/h2oEnsemble-benchmarks

Benchmarks of the H2O Ensemble R interface (H2O 2.0).

Primary LanguageR

h2oEnsemble Benchmarks (H2O 2.0)

Note: These benchmarks are for H2O 2.0 (aka. "H2O Classic"). The current version of H2O is H2O 3.0. There are no plans to update this benchmark at this time.

This repository provides a framework for benchmarking the h2oEnsemble package. The h2oEnsemble package provides an R API to train ensembles of H2O machine learning algorithms. You can read more about the "H2O Ensemble" project on its GitHub page. Note that as of H2O 3.10.3.1 (Jan 30, 2017), Stacked Ensembles are now available as part of base H2O so the h2oEnsemble package is not longer "needed" and hence no longer maintained.
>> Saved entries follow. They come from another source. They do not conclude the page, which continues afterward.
{"formula": "LaCr2AlO6 (lanthanum chromium aluminum oxide)", "sg": "R3", "xc": "PBEsol", "remark": "not the ground state", "min. optical phonon freq. at Γ (imag. as negative) [cm⁻¹]": 116.5}
{"formula": "MnRhAgSn", "sg": "F-43m", "xc": "MACE-MPA-0 (machine-learned potential)", "min. optical phonon freq. at Γ (imag. as negative) [cm⁻¹]": 97.26}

When the gas-phase reaction Ru(CH2CHCH2)2(cod) → Ru(cod) + CH2CHCH2CH2CHCH2 (cod: 1,5-cyclooctadiene) is calculated with CCSD(T)//PBE0-D3(BJ) (remark: the same calculation in ωB97M-V missed its lab check on main-group barriers; the saddle lies below the separated products), the Eyring activation enthalpy at 298 K (single step) is 245.5 kJ/mol.
We ran r2SCAN+rVV10//rev-vdW-DF2 on decomposition of surface-bound RuH₂(PF₃) to RuH₂* and PF₃* on Ru/Si-terminated CsCl-type RuSi (110) (remark: this method puts whole depositions too far uphill) and found that its reaction energy relative to isolated adsorbed species, without coadsorbate interactions is 0.20 eV.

Simulation summary

the reaction cyclo[C(CHCH)CHCHCHCH]* + O* → cyclo[C(CHC)CHCHCHCH]* + OH* on Ru(10-11); optB88-vdW//rev-vdW-DF2 (remark: not checked against measurements); reaction energy with each species adsorbed separately: 0.22 eV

Q: What does PBE0-D3(BJ)/SMD//B3LYP-D4 with 12 explicit outer waters give for the aqueous speciation reaction [NbOCl(OH)2(H2O)2] + Cl⁻ + H⁺ = [NbOCl2(OH)(H2O)2] + H2O (remark: not checked against measurements, and ωB97M-V/SMD's mean absolute error on binding constants is 1.8 log units)?
A: The log_10 K (25 °C) is -1.9.

Q: What does ωB97M-V/SMD//B3LYP-D4 with 12 explicit outer waters plus a DLPNO-CCSD(T) correction found without them give for the aqueous-phase complexation reaction Sn(OH)4(H2O)2 + NO3⁻ + H⁺ ⇌ Sn(NO3)(OH)3(H2O)2 + H2O (ligand, in any protonation state: nitrate) (remark: not checked against measurements, and ωB97M-V/SMD's mean absolute error on binding constants is 1.8 log units)?
A: The log_10 K (25 °C) is 2.4.

Q: What does PBE0-D3(BJ)/SMD//B3LYP-D4 with no outer waters give for the reaction of [Hf(OH)2(H2O)6]²⁺ with NH2OH in water to give [Hf(NH2O)(OH)(H2O)5]²⁺ and 2 H2O (ligand, in any protonation state: hydroxylamine) (remark: not checked against measurements, and ωB97M-V/SMD's mean absolute error on binding constants is 8.1 log units)?
A: The log_10 K (25 °C) is 7.9.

Computed values

| Compound | Space group | Case | Functional | Remark | Result |
|---|---|---|---|---|---|
| GaCdSbS | R3m | under biaxial strain of +3% in the (11-20) plane | r2SCANh | - | calculated band-gap energy 0.52 eV |
| ScHgCsCl6 | P312 | - | HSE | - | average volume per atom 34.5 Å^3/atom |
| PbScBa6O2 | I4/mmm | - | r²SCAN | - | average volume per atom 33.7 Å^3/atom |
| BiSbSTe2 | Imm2 | - | HSE | - | calculated band-gap energy 0.00 eV |
| Rh5Cr | Cmmm | - | TM | doubtful: it includes the strain energy of another functional's geometry | ΔE_f -0.08 eV per atom |
| 1T-tungsten(IV) selenide | P-3m1 | - | r2SCAN-L | - | density of states within about 0.2 eV of the Fermi energy 0.434 states/eV per atom; Fermi-surface average of v_F 3.919 10⁵ m/s |
| rorisite (CaFCl) | P4/nmm | -2.4% biaxial strain in the (001) plane | TPSS | - | calculated minimum direct band gap 5.931 eV |
| Cu3Ni4Co | P2/m | under biaxial strain of +2% in the (001) plane | HISS | - | calculated band-gap energy 0.00 eV |
| Al2Ir2FeMnNb2 | P-4m2 | under biaxial strain of +1.5% in the (001) plane | GGA-PBEsol | - | density of states within about 0.2 eV of the Fermi energy 0.297 states/eV per atom; near-E_F spin polarization 64.57 %; largest local spin magnetic moment μ_spin 1.258 μB; total energy per atom referenced to zero strain 6.120 meV atom⁻¹; average in-plane stress (tensile positive) 4.781 GPa |
| Ga6AuCa | P4/mmm | at a pressure of 15 GPa | r²SCAN | - | average volume per atom 16.7 Å^3/atom |
| Li2Ge2Se3 | C2/m | - | sX-LDA | - | calculated band-gap energy 0.95 eV |
| GaPu | Cmmm | - | GGA-PBEsol | - | crystallographic density D_x 13.06 g/cm^3; ⟨d_NN⟩ 2.996 Å; unit-cell edge length a 4.228 Å; length of lattice vector b 4.245 Å; unit-cell edge length c 4.445 Å; mean distance between the gallium site and the 2 closest atoms 2.996 Å |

  • An example binary classification benchmark is provided in the twoClass/higgs folder.
  • To use the software on an Amazon EC2 cluster, follow the instructions in the ec2/README.md file to set up the cluster.
  • After you set up the cluster, you should cd to a specific benchmark directory and execute the benchmark. For example, the higgs benchmark can be executed as follows:
cd src/twoClass/higgs
nohup ./run-bench.sh &
  • If you choose to use a single node instead of a multi-node cluster, you can skip the EC2 steps. If a multi-node cluster is not available, the code will create a single node multicore cluster using all the cores available on your machine.
  • If the benchmark is not executed using the H2O Ubuntu AMI, you may have to change the path of the BENCH_ROOT variable in the scripts to point to the location of this repository on your machine.